▶ **Activity**
Within the records below, reproduce without change the lines from the line that has "When AlSiP (R3m)" through the line that has "Within r2SCAN+rVV10, CdHgPCl", and only those.

▶ **Data in this exercise**

BeCdSn2P4 [I-4] / r2SCAN+rVV10 / V/N: 22.3 Å3/atom
ordered In0.25Ga0.25Al0.5N [Cm], Mg_Al center (site 1 of 2), doped with 25% magnesium / revTPSS / net spin magnetization integrated over the cell: 0.965 Bohr magnetons / maximum site-projected spin moment: 0.267 Bohr magnetons
MnPtTe2(10-10) surface [P-3m1], d_slab = 7.4 Å / DFT-PBE / work function Φ: 4.68 eV
W4Cr(0001) surface [R-3m], d_slab = 13.5 Å / PW91 / work function Φ: 4.20 eV
ordered SnS0.5Se0.5 [Pmc21], 2D slab, 1-layer / PBE0@PBE / theoretical smallest direct gap: 2.466 eV
ordered Ba0.5Sr0.5TiO3 [P4mm], N_O center (site 2 of 4), substitution level 1/24 / DFT-PBE / lattice parameter a: 3.973 Å / c-axis length: 8.152 Å / mean dopant–nearest-neighbour distance: 1.862 Å / change in cell volume per atom: 0.097 %
Cu3Al2, (001) film, about 10 Å thick ({103} on the underlying tetragonal axes), with Co for the outermost Al / DFT (LDA) / work function Φ: 4.90 eV
PtNi3Si4 [P4mm], Co substituting for Ni (site 2 of 3), 8.33% Co / SCAN / electronic density of states near the Fermi level (within about 0.4 eV): 0.234 states/eV per atom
DFT results

formula  functional  remark  hole barrier [eV]
HfIr–HfO₂ interface  r2SCAN with HSE06 band edges  a learned potential made the glass; doubtful  4.075
Mo on amorphous ZrO2  r2SCAN with HSE06 band edges  a learned potential made the glass; doubtful  3.844
Mo₃Zn–HfO₂ interface  r2SCAN with HSE06 band edges  a learned potential made the glass; doubtful  3.942
B2 PrCd (100) on hexagonal PbI₂ (0001) [4H polytype]  r2SCAN+rVV10 with HSE06 band edges  this method failed a lab check: a barrier's change between two metals on one substrate; 4f levels left out  2.11
crystalline WAlC2 on amorphous ZrO2 with 2 O/nm² between them  r2SCAN with HSE06 band edges  a learned potential made the glass; doubtful  4.142
Mn₃Pt–HfSiO₄ interface  r2SCAN with HSE06 band edges  a learned potential made the glass; doubtful  4.33
Pb₃Ir–ZrO₂ interface  r2SCAN with HSE06 band edges  a learned potential made the glass; doubtful  3.775
pyrite CuS₂ (100) on cubic PbS (100)  r2SCAN+rVV10 with HSE06 band edges  this method failed a lab check: a barrier's change between two metals on one substrate  -0.19
crystalline Ta₃VC₄–ZrO₂ interface  r2SCAN with HSE06 band edges  a learned potential made the glass; doubtful  3.949
crystalline PtRe–HfO₂ interface, with 7 O/nm² at the interface  r2SCAN with HSE06 band edges  a learned potential made the glass; doubtful  2.002
crystalline NbVN₂–HfO₂ interface  r2SCAN with HSE06 band edges  a learned potential made the glass; doubtful  4.187
Nb₃Mo–Al₂O₃ interface  r2SCAN with HSE06 band edges  a learned potential made the glass; doubtful  4.535
Al₂Zn₂O₅ in contact with GaN  r2SCAN with hybrid band edges  a learned potential made the glass  1.171
crystalline Nb₃Cd–ZrO₂ interface, with 4.5 O/nm² at the interface  r2SCAN with HSE06 band edges  a learned potential made the glass; doubtful  4.105
largely disordered AuRu on amorphous HfO2 with 7 O/nm² between them  r2SCAN with HSE06 band edges  a learned potential made the glass; doubtful  1.937
Sr–SiO₂ interface  r2SCAN with HSE06 band edges  a learned potential made the glass; doubtful  6.449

Simulation summary

Formula	Case	Theory	Remark	Length of the newly formed Sn-Si bond in the product [Å]	Length of the newly formed Cl-Si bond in the product [Å]
otherwise H-terminated Si(001)-(2×1) with rebonded SB steps	reaction SnCl4(g) → SnCl3* + Cl* (dissociative adsorption) at the two atoms of the upper terrace's last dimer (bare Si and bare Si), 4.73 nm² supercell	r2SCAN+rVV10	a bare dimer is flat rather than buckled in some state	2.57	2.08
First-principles data

HSE06 with spin–orbit coupling predicts that the junction between In0.25Ga0.75As0.75Sb0.25 and GaAs1−xSbx (x = 0.4375), strained to InP (001) has an electron barrier from the first layer into the second of 0.246 eV, a hole barrier from the first layer into the second of -0.0895 eV, a theoretical first layer's gap of 0.534 eV and a theoretical second layer's gap of 0.690 eV.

Computed values

According to HSE06 on r²SCAN geometries, an O atom (bonded to 1 In, 1 Ga and 1 Zn; 3.79 Å from the defect) at an O vacancy holding one H (charge -1; as H on metal; the missing O was bonded to 1 In, 1 Ga and 1 Zn; nearest metals Ga at 1.8 Å, Zn at 2.1 Å, In at 2.3 Å, Zn at 2.9 Å and Zn at 3.2 Å) in low-density a-InGaZnO$_{4}$ model with ρ = 5.24 g·cm⁻³ (remark: such values missed their lab check; a learned potential made the glass; it may ionize in a larger cell; metals trap two of the electrons, and in HSE06 such forms are almost never as stable as charge +1) has a quadrupole coupling C_Q of ¹⁷O of -3.40 MHz.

ZnInGaO4 [R3m], Si on Zn's site, ordered model, charge +2, no free-carrier scattering, 1e20 defects/cm³, averaged over directions / HSE06 (partly with r²SCAN force constants) + T-matrix and Boltzmann transport (remark: the same calculation in r2SCAN missed its lab check on dopants that give free carriers; the defect's scattering is probably a little low; the real, disordered material conducts heat much less well) / κ_lat at 300 K with the defect modeled as a pure force-constant perturbation: 17.7 W/(m K)
amorphous SiO2 surface at a coverage of 4.1 OH per nm², C atom (in a molecule with no bond to the surface; bonded to 3 H and N; one of 6 alike) of intact adsorbed ZrCp(NMe2)3, at a coverage of 0.69/nm² / PBEsol ΔSCF on r²SCAN+rVV10 geometries (remark: its lab check passed, but had no case like this; one small patch, and a learned potential made the glass; the surface is metastable, as it has a lower form; at best metastable, as a reacted form is lower) / C 1s BE (vs. E_vac of the adsorbate-free surface, one-point calibration to experiment): 291.27 eV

| Crystal | Symmetry | Case | Method | Remark | Result |
|---|---|---|---|---|---|
| CdGa4P4Se | Cm, No. 8 | - | r2SCAN meta-GGA | - | directional harmonic mean hole mass ⟨1/mh*⟩⁻¹ 0.260 m_0 |
| lanthanum yttrium aluminum oxide (LaYAl2O6) | Imm2, No. 44 | [100] axis strained by +1.6%, remaining dimensions unchanged | DFT (PBEsol) | doubtful | directional harmonic mean hole mass ⟨1/mh*⟩⁻¹ 1.654 m_0 |
| Ge2N2O | Cmc21, No. 36 | -2% [010] uniaxial strain | mBJ | - | directional harmonic mean hole mass ⟨1/mh*⟩⁻¹ 1.814 m_0 |
| tetragonal silicon disulfide | I-42d, No. 122 | P = 6 GPa | r2SCAN meta-GGA | - | directional harmonic mean hole mass ⟨1/mh*⟩⁻¹ 1.002 m_0 |
| SnGe6Se3Te4 | R3m, No. 160 | +1.5% (0001) biaxial strain | rev-vdW-DF2 | doubtful: two programs disagree under rev-vdW-DF2 | directional harmonic mean hole mass ⟨1/mh*⟩⁻¹ 0.787 m_0 |
| RbLi2BrCl2 | Immm | +1.6% uniaxial strain along [010], other dimensions held | DFT-LDA | doubtful | directional harmonic mean hole mass ⟨1/mh*⟩⁻¹ 1.246 m_0 |
| Li2InNiF8 | Cmmm | at 9 GPa | DFT (PBEsol) | doubtful | directional harmonic mean hole mass ⟨1/mh*⟩⁻¹ 4.305 m_0 |
| calcium indium aluminum fluoride (CaInAlF6) | P312, No. 149 | - | rMS-RPBEl | doubtful | directional harmonic mean hole mass ⟨1/mh*⟩⁻¹ 1.774 m_0 |
| barium cadmium titanium selenide (BaCdTiSe4) | P21/m, No. 11 | biaxially strained by +2% in the (100) plane, cell otherwise fixed | DFT (PBEsol) | - | directional harmonic mean hole mass ⟨1/mh*⟩⁻¹ 0.923 m_0; elastic strain energy 3.623 meV/atom; average in-plane normal stress (+ tensile, − compressive) 1.022 GPa |
| C6H12Cl2HgN4S3 | P-1, No. 2 | - | r2SCAN+rVV10 | doubtful | directional harmonic mean hole mass ⟨1/mh*⟩⁻¹ 4.491 m_0 |
| CdHgZn2S4 | I-42m | - | DFT (PBEsol) | - | directional harmonic mean hole mass ⟨1/mh*⟩⁻¹ 0.251 m_0 |
| Si2HCl5 | P21/c, No. 14 | +1.2% [001] uniaxial strain | r2SCAN+D3(BJ) | - | directional harmonic mean hole mass ⟨1/mh*⟩⁻¹ 2.900 m_0 |
| chlorine (Cl) | Cmce, No. 64 | - | rev-vdW-DF2 | - | directional harmonic mean hole mass ⟨1/mh*⟩⁻¹ 3.541 m_0 |
| sodium lithium zinc sulfide (NaLiZnS2) | P3m1, No. 156 | biaxially strained by +1.5% in the (0001) plane, cell otherwise fixed | TASK | - | directional harmonic mean hole mass ⟨1/mh*⟩⁻¹ 0.995 m_0 |
| SeBr3 | Cm, No. 8 | using the TeBr3 cell parameters | PBEsol+D3 | doubtful | directional harmonic mean hole mass ⟨1/mh*⟩⁻¹ 3.079 m_0 |
| carbon dioxide (CO2) | Pbcn, No. 60 | - | r2SCAN+D3(BJ) | - | directional harmonic mean hole mass ⟨1/mh*⟩⁻¹ 3.137 m_0 |
| tristrontium dibismuthide (Sr3Bi2) | R-3c, No. 167 | - | PBEsol+SOC | doubtful: the gap is so narrow that the bands may be inverted | directional harmonic mean hole mass ⟨1/mh*⟩⁻¹ 0.118 m_0 |
| phenanthrene (C14H10) | - | P = 1 GPa | non-SCC DFTB+LJ (tight binding) | doubtful | directional harmonic mean hole mass ⟨1/mh*⟩⁻¹ 6.964 m_0 |
| C5H8F4N2O | C2/c | +1.5% biaxial strain in the (001) plane | r2SCAN+rVV10 | doubtful | directional harmonic mean hole mass ⟨1/mh*⟩⁻¹ 8.094 m_0 |
| nitrogen (N) | C2/m, No. 12 | P = 1.5 GPa | GLLB-SC | doubtful: the differences between the cells may be largely numerical noise or rounding | directional harmonic mean hole mass ⟨1/mh*⟩⁻¹ 5.053 m_0 |
| C4H8N2O2Se | P-1, No. 2 | - | rVV10 | doubtful | directional harmonic mean hole mass ⟨1/mh*⟩⁻¹ 3.350 m_0 |
| tin zinc selenide (SnZnSe2) | P63mc, No. 186 | - | rev-vdW-DF2 | - | directional harmonic mean hole mass ⟨1/mh*⟩⁻¹ 0.366 m_0 |
| β-BaHfP2O8 | - | - | HSE06 hybrid DFT | doubtful | directional harmonic mean hole mass ⟨1/mh*⟩⁻¹ 2.628 m_0 |
| SnGeSi4N8 | Pm | +1% uniaxial strain along [100] | DFT (PBEsol) | doubtful | directional harmonic mean hole mass ⟨1/mh*⟩⁻¹ 1.401 m_0 |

DFT results

We ran HSE on Co4NbV3 in I4/mmm and found that its computed band gap is 0.0 eV.
We ran HSE on Rh2Y2Mg in Immm, #71 (at 1.5 GPa) and found that its computed band gap is 0.0 eV.
When ordered Mg3In0.5Al0.5 in P4/mmm, #123 is calculated with HSE, the computed band gap is 0.0 eV.
When 8H-SiC in P63mc (at 4 GPa) is calculated with GGA-PBEsol, the computed band gap is 1.7 eV. In experiments on SiC (8H, P63mc) at ambient pressure, the band gap is 2.86 eV (indirect, exciton gap).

We ran r²SCAN+SOC on HfAuCu4 (No. 216) (at 2 GPa) and found that its volume is 13 Å³ per atom.
We ran LDA on YZrAs2 (R-3m) and found that its volume is 21 Å³ per atom.
When zinc-blende aluminum monophosphide (+2.4% uniaxial strain along [111]) is calculated with LDA, the volume is 20 Å³ per atom.
We ran rev-vdW-DF2 on ordered LiGaSe0.5S1.5 (No. 5) and found that its volume is 21 Å³ per atom.
When Cu2HgTiSSe3 (No. 8) is calculated with r²SCAN, the volume is 23 Å³ per atom.
We ran r²SCAN on K5NaO2Po (No. 123) and found that its volume is 32 Å³ per atom.
When AlSiP (R3m) is calculated with LDA, the volume is 20 Å³ per atom.
We ran r²SCAN on InGa2N2As (No. 156) (+2.4% biaxial strain in the (10-10) plane) and found that its volume is 17 Å³ per atom.
We ran r²SCAN on BaSrCa2Sb2O (No. 107) (-2.4% biaxial strain in the (001) plane) and found that its volume is 28 Å³ per atom.
Experimentally, unstrained ZnAl2O4 (Fd-3m) has a volume of 9.44 Å³/atom (diffraction). We ran r²SCAN on ZnAl2O4 spinel (Fd-3m) (-3% biaxial strain in the (110) plane) and found that its volume is 9 Å³ per atom.
When Co4HfNbSi4 (No. 65) is calculated with HSE12s, the volume is 13 Å³ per atom.
When Zr3S4Te2 (No. 156) is calculated with rVV10, the volume is 26 Å³ per atom.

[DFT-r2SCAN] Ir₈Fe(100) surface (space group I4/mmm), thickness t = 8.1 Å (remark: doubtful): surface energy σ = 3.09 J m-2
[optB86b-vdW] AuNiPdTi(100) surface (space group I4̄m2), thickness t = 11.5 Å (remark: doubtful: it includes the strain energy of another functional's geometry): surface energy σ = 2.23 J m-2
[r2SCAN+rVV10] FeRuTiGe(110) surface (space group F4̄3m), thickness t = 4.2 Å (remark: doubtful): surface energy σ = 2.32 J m-2
[SevenNet-l3i5 (machine-learned potential)] Sn₂RhLa(100) surface (space group Cmcm), thickness t = 4.5 Å: surface energy σ = 0.65 J m-2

Calculated properties

Within r2SCAN+rVV10, OsSrPH (P4/nmm, tetragonal) is found to have a formation enthalpy of -0.77 eV atom⁻¹.
KZnBi (P63/mmc) was studied in r2SCAN+rVV10, where its formation enthalpy equals -0.36 eV atom⁻¹.
Within DFT-r2SCAN, Pt2HgZn (P4/mmm) is found to have a formation enthalpy of -0.33 eV atom⁻¹.
ThBaBr6 (Pmma, orthorhombic) was studied in r2SCAN+rVV10, where its formation enthalpy equals -2.15 eV atom⁻¹.
Within r2SCAN+rVV10, TiInS2 (R-3m, rhombohedral) is found to have a formation enthalpy of -1.20 eV atom⁻¹.
HgZnCl4 (P-42c) was studied in HSE06+D3, where its formation enthalpy equals -1.04 eV atom⁻¹.
Within r2SCAN+rVV10, CdHgPCl (C2/m, monoclinic) is found to have a formation enthalpy of -0.51 eV atom⁻¹.
AcNi2 (I41/amd) was studied in DFT-r2SCAN, where its formation enthalpy equals -0.20 eV atom⁻¹.
KZr2TaS6 (P-31m) was studied in r2SCAN+rVV10, where its formation enthalpy equals -1.62 eV atom⁻¹.
Within HSE06+D3, Ba4SbTe2F7 (R3m, rhombohedral) is found to have a formation enthalpy of -3.22 eV atom⁻¹.
HoFeO3 (holmium orthoferrite) (Pnma, orthorhombic) was studied in DFT-r2SCAN, where its formation enthalpy equals -2.85 eV atom⁻¹. When it is measured, the formation enthalpy is -1364 kJ/mol (298.15 K, solid-state electrochemical cells and DSC).
Within DFT-PBEsol, Zr2NaN3 (Immm, orthorhombic) is found to have a formation enthalpy of -1.44 eV atom⁻¹.
Na2HfF6 (sodium hexafluorohafnate) (P-3m1, trigonal) was studied in DFT-r2SCAN, where its formation enthalpy equals -3.55 eV atom⁻¹.
Ba2LiSbTe (P-6m2, hexagonal) was studied in r2SCAN+rVV10, where its formation enthalpy equals -1.50 eV atom⁻¹.
Tl4Ge3Te5 (P1) was studied in r2SCAN+rVV10, where its formation enthalpy equals -0.14 eV atom⁻¹.
Cu4KP2 (P63/mmc, hexagonal) was studied in r2SCAN+rVV10, where its formation enthalpy equals -0.25 eV atom⁻¹.
Within DFT-HSE06, CuLi2BN2 (I4/mmm, tetragonal) is found to have a formation enthalpy of -0.50 eV atom⁻¹.
Rh5La2B4 (Fmmm, orthorhombic) was studied in DFT-r2SCAN, where its formation enthalpy equals -0.76 eV atom⁻¹.
Ta2O5 (tantalum pentoxide) (Cmmm, orthorhombic) was studied in r2SCAN+rVV10, where its formation enthalpy equals -3.10 eV atom⁻¹. In the lab, Ta2O5 (phase not stated) shows a formation enthalpy of -2099.6 kJ/mol.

▶ **Reply**
When AlSiP (R3m) is calculated with LDA, the volume is 20 Å³ per atom.
We ran r²SCAN on InGa2N2As (No. 156) (+2.4% biaxial strain in the (10-10) plane) and found that its volume is 17 Å³ per atom.
We ran r²SCAN on BaSrCa2Sb2O (No. 107) (-2.4% biaxial strain in the (001) plane) and found that its volume is 28 Å³ per atom.
Experimentally, unstrained ZnAl2O4 (Fd-3m) has a volume of 9.44 Å³/atom (diffraction). We ran r²SCAN on ZnAl2O4 spinel (Fd-3m) (-3% biaxial strain in the (110) plane) and found that its volume is 9 Å³ per atom.
When Co4HfNbSi4 (No. 65) is calculated with HSE12s, the volume is 13 Å³ per atom.
When Zr3S4Te2 (No. 156) is calculated with rVV10, the volume is 26 Å³ per atom.

[DFT-r2SCAN] Ir₈Fe(100) surface (space group I4/mmm), thickness t = 8.1 Å (remark: doubtful): surface energy σ = 3.09 J m-2
[optB86b-vdW] AuNiPdTi(100) surface (space group I4̄m2), thickness t = 11.5 Å (remark: doubtful: it includes the strain energy of another functional's geometry): surface energy σ = 2.23 J m-2
[r2SCAN+rVV10] FeRuTiGe(110) surface (space group F4̄3m), thickness t = 4.2 Å (remark: doubtful): surface energy σ = 2.32 J m-2
[SevenNet-l3i5 (machine-learned potential)] Sn₂RhLa(100) surface (space group Cmcm), thickness t = 4.5 Å: surface energy σ = 0.65 J m-2

Calculated properties

Within r2SCAN+rVV10, OsSrPH (P4/nmm, tetragonal) is found to have a formation enthalpy of -0.77 eV atom⁻¹.
KZnBi (P63/mmc) was studied in r2SCAN+rVV10, where its formation enthalpy equals -0.36 eV atom⁻¹.
Within DFT-r2SCAN, Pt2HgZn (P4/mmm) is found to have a formation enthalpy of -0.33 eV atom⁻¹.
ThBaBr6 (Pmma, orthorhombic) was studied in r2SCAN+rVV10, where its formation enthalpy equals -2.15 eV atom⁻¹.
Within r2SCAN+rVV10, TiInS2 (R-3m, rhombohedral) is found to have a formation enthalpy of -1.20 eV atom⁻¹.
HgZnCl4 (P-42c) was studied in HSE06+D3, where its formation enthalpy equals -1.04 eV atom⁻¹.
Within r2SCAN+rVV10, CdHgPCl (C2/m, monoclinic) is found to have a formation enthalpy of -0.51 eV atom⁻¹.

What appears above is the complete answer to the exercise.